New title screen. Don’t worry, the cornflower blue is temporary.
I was thinking about using OpenGL to port JAGS over, rather than blitting images using the SDL libraries, and now it looks like I may have to, even after porting all the code I’ve done so far. The reason is that apparently, there’s no good way in SDL to rotate things in real time. I can’t imagine why that is; then again, I have no idea how the SDL rendering engine is written.
Remember that rotations are kind of an important thing in JAGS, for two reasons: I’ve got to rotate the character sprite around to face the mouse, and I’ve also got to rotate projectiles. SDL_Gfx has a function to draw lines, which I hope is reasonably fast, but if I want to add in rockets or other things later then I’d like to rotate those too.
It seems that the only good ways to do real-time rotations are to (1) pre-render all of your rotations using some program, (2) rotate using some library like SDL_GFX that takes your SDL_Surface, copies it, transforms it, and gives that to you (which is reputedly quite slow) or (3) switch to OpenGL and use GlRotate3f (is that correct? I think it is). Right now, I’m trying to implement a combination of (1) and (2); at the beginning of the program, I rotate the surface using SDL_Gfx, store those rotated surfaces in an array an use the nearest degree to what I need.
When I rotate the image every 2 degrees until we get back to 360, this produces fairly good results. Spinning the image around continuously, you can’t even tell that it isn’t rotating every degree. This method makes 180 sprites, each 32x32. Assuming each color takes 8 bits, and throwing in another 8 for the alpha channel, thats 32 bits or 4 bytes for each pixel; 43232*180 = 11520 bytes or .703 megabytes. Looking at the little test program I wrote to see exactly how much it uses, I was actually off by a factor of 2: memory usage in Task Manager jumps from 3428kb to 4848kb, a difference of 1.42mb. I guess the image is actually 8 bytes per pixel? I don’t know enough about images to tell for sure.

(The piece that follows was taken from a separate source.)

ML-r²SCAN+U and HSE06 gives MnGa2TiO6 in R3 a static dielectric constant κ of 20.5. ML-r²SCAN and r²SCAN+rVV10 gives C6H14N8O4 in P2_1/c a static dielectric constant κ of 4.38. ML-r2SCAN meta-GGA predicts that Sr2MoO5 in P4mm has a static dielectric constant κ of 11.0. ML-r²SCAN and r²SCAN+rVV10 predicts that Bi2NdS3Te3Y in P2_1/m has a static dielectric constant κ of 30.6. ML-HSEsol predicts that KPZn in P4/nmm has a static dielectric constant κ of 11.7. ML-r2SCAN meta-GGA predicts that Bi2O2Se3Sr2 in I4_1cd has a static dielectric constant κ of 71. ML-r²SCAN and r²SCAN+rVV10 gives zinc indium selenide in Fd-3m a static dielectric constant κ of 14.5. ML-r2SCAN meta-GGA predicts that zinc silicon nitride in P3m1 has a static dielectric constant κ of 20.0. ML-r²SCAN and HSE06 gives RhSb3Se6 in R-3 a static dielectric constant κ of 36.0. ML-r2SCAN meta-GGA gives iron orthoniobate in P2_1/c a static dielectric constant κ of 104. ML-r2SCAN meta-GGA gives CdCsGa2SmTe6 in Cmcm a static dielectric constant κ of 12.3. ML-r2SCAN meta-GGA gives BeCd6O17V4 in R-3m a static dielectric constant κ of 12.4. ML-r²SCANh gives Mg2S4SeZn3 in Imm2 a static dielectric constant κ of 7.4. ML-r2SCAN meta-GGA gives CrO6Y3 in Cmc2_1 a static dielectric constant κ of 14.1. ML-r²SCAN and r²SCAN+rVV10 gives BiGaKSb3 in Pnma a static dielectric constant κ of 19.9. ML-r²SCAN+U predicts that Mg2Mn3O8 in Pmna has a static dielectric constant κ of 12.2.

New display from in-game. Collision, server joining, and chat are all working, but projectiles and rotation are in the works. The wall/floor textures are here to stay until I find someone to draw better ones.
To be honest, this is not, at all, a lot of memory. A typical 3D shooter will have textures with resolutions of 4096x4096 (or larger), for a total of 64 megabytes of texture data (still assuming 4 bytes per pixel). There are most likely ways to reduce this exponentially that I don’t know anything about (I just made a test file with a bunch of squigglies, and it’s ~3mb) but duplicate that many times, for different textures, draw that all over the place, and you get a **ton **more texture data than my dinky little 2D shooter, even with the performance hit brought about by duplicating and rotating my player over and over again.

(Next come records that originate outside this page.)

{"formula": "TaCr2Se2S4", "sg": "P3m1", "xc": "ML-r2SCAN+rVV10", "ħω_p [eV]": 1.26}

* YI$_{2}$Cl (C2/m): ML-HSE06 predicted band gap 3.84 eV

Surrogate-model predictions

[ML-r²SCAN+rVV10] RbGeBr3 (space group Cmcm, no. 63), (010)-oriented surface: surface energy = 0.2 J/m2
[ML-r2SCAN] LiCu5Ti12O30 (space group Amm2, no. 38), (010)-oriented surface: surface energy = 0.9 J/m2
[ML-r2SCAN] LaPd2Zn (space group C2/m, no. 12), (113)-oriented surface: surface energy = 1.1 J/m2
[ML-r2SCAN] AcZr3TiN4 (space group I4/m, no. 87), (001)-oriented surface: surface energy = 1.2 J/m2
[ML-r2SCAN] Pt3In3Sn4 (space group Im-3m), (110) surface: surface energy = 0.6 J/m2
[ML-r²SCAN+rVV10] KAgSnTe2 (space group P4/nmm), (110) surface: surface energy = 0.3 J/m2
[ML-r2SCAN] Zr8Ni9Sn8 (space group F-43m), (111) surface: surface energy = 1.8 J/m2
[ML-r²SCAN+rVV10] B2Se2S (space group C2/m, no. 12), (40-1)-oriented surface: surface energy = 0.2 J/m2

Table 1. Selected properties of fluorine (F). ML-estimated elastic constant C33: 6.2 GPa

I am still not sure if I am willing to let go of these 11-odd kilobytes. They are quite dear to me, in fact. I want this game to be something that can be played on old, old systems. If I write the engine badly, then everything built on top of it will be bad as well. On the other hand, I’m not sure if I’m willing to risk the time investment needed to port all of this to yet another rendering engine. It would be a lot of work for not a lot of profit.
I’ve thought on it and, well, I haven’t come to a conclusion yet. The weeks leading up to finals week have been ridiculously hectic. While not as bad as last week, this week I’ve got yet another 3 projects due on about the same day. So, we’ll see.

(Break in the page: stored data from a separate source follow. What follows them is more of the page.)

ML estimates for known or invented materials:

K3FeO2 [P41212], K migration by the vacancy mechanism, charge: 2, path: the easiest
functional: ML-r2SCAN on a learned potential's paths
migration barrier: 0.24 eV

Sr3Mo2N6 [Imm2, no. 44], N vacancy hopping, ion charge: 2, path: the easiest
functional: ML-r2SCAN on a learned potential's paths
migration barrier: 1.11 eV

Bi2Ti2O7 [P4_12_12, no. 92], Ti vacancy hopping, ion charge: 2, path: the easiest
functional: ML-r2SCAN on a learned potential's paths
migration barrier: 2.17 eV

Hg2OCl [P2/c, no. 13], Hg vacancy hopping, ion charge: 2, path: the easiest
functional: ML-r2SCAN on a learned potential's paths
migration barrier: 0.66 eV

Zr4GeC2 [Cmcm, no. 63], Ge vacancy hopping, path: the easiest
functional: ML-r2SCAN on a learned potential's paths
migration barrier: 2.39 eV

Mg3MoN4 [Pmn2_1, no. 31], Mg diffusing interstitially, ion charge: 2, path: the easiest
functional: ML-r2SCAN on a learned potential's paths
migration barrier: 0.65 eV

Ag3Ge [Pm-3m, no. 221], Ag diffusing interstitially, path: the easiest
functional: ML-r2SCAN on a learned potential's paths
migration barrier: 0.01 eV

MgO [P63mc], Mg migration by the vacancy mechanism, charge: 2, path: the easiest
functional: ML-r2SCAN on a learned potential's paths
migration barrier: 1.23 eV

In2W2O7 [P2_1/c, no. 14], W vacancy hopping, ion charge: 3, path: the easiest
functional: ML-r2SCAN on a learned potential's paths
migration barrier: 2.33 eV

HfPd3 [P63/mmc], Pd migration by the interstitial mechanism, path: the easiest
functional: ML-r2SCAN on a learned potential's paths
migration barrier: 0.42 eV

K3GdSc2O6 [C2/m, no. 12], Sc vacancy hopping, ion charge: 1, path: the easiest
functional: ML-HSE06 on a learned potential's paths
migration barrier: 2.42 eV

SrHfSnS5 [P2_12_12_1, no. 19], Hf vacancy hopping, ion charge: 1, path: the easiest
functional: ML-HSE06 on a learned potential's paths
migration barrier: 1.35 eV

KFeO(CO3) [P2_1/c, no. 14], O vacancy hopping, ion charge: -2, path: the easiest
functional: ML-HSE06 on a learned potential's paths
migration barrier: 0.65 eV

Ba2YSnO6 [Fm-3m], O migration by the vacancy mechanism, path: the easiest
functional: ML-r2SCAN on a learned potential's paths
migration barrier: 0.92 eV

wurtz-stannite Ag2ZnSiS4, Zn diffusing interstitially, ion charge: 2, path: the easiest
functional: ML-HSE06 on a learned potential's paths
migration barrier: 0.50 eV

VO(SO4) [P-1, no. 2], vanadium vacancy hopping, ion charge: 2, path: the easiest
functional: ML-HSE06 on a learned potential's paths
migration barrier: 2.37 eV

In other news, I’ve been reading John Dies at the End. Do not read it. It is the most unsettling book I have ever read. You see the background to the website in the link? That is the cover for the book. It is not scary in the direct, in your face kind of way. It is not a horror movie. It is the kind of book that makes you think you’re seeing things out of the corner of your eyes, and that maybe that isn’t ketchup, maybe it’s blood. Then you shake your head and think no, that couldn’t go on in my tiny college town, just couldn’t. But it’s always in the back of your mind. It is well written, though.
After that last paragraph, if you still want to read it, you’re just plain insane. Best of luck to you.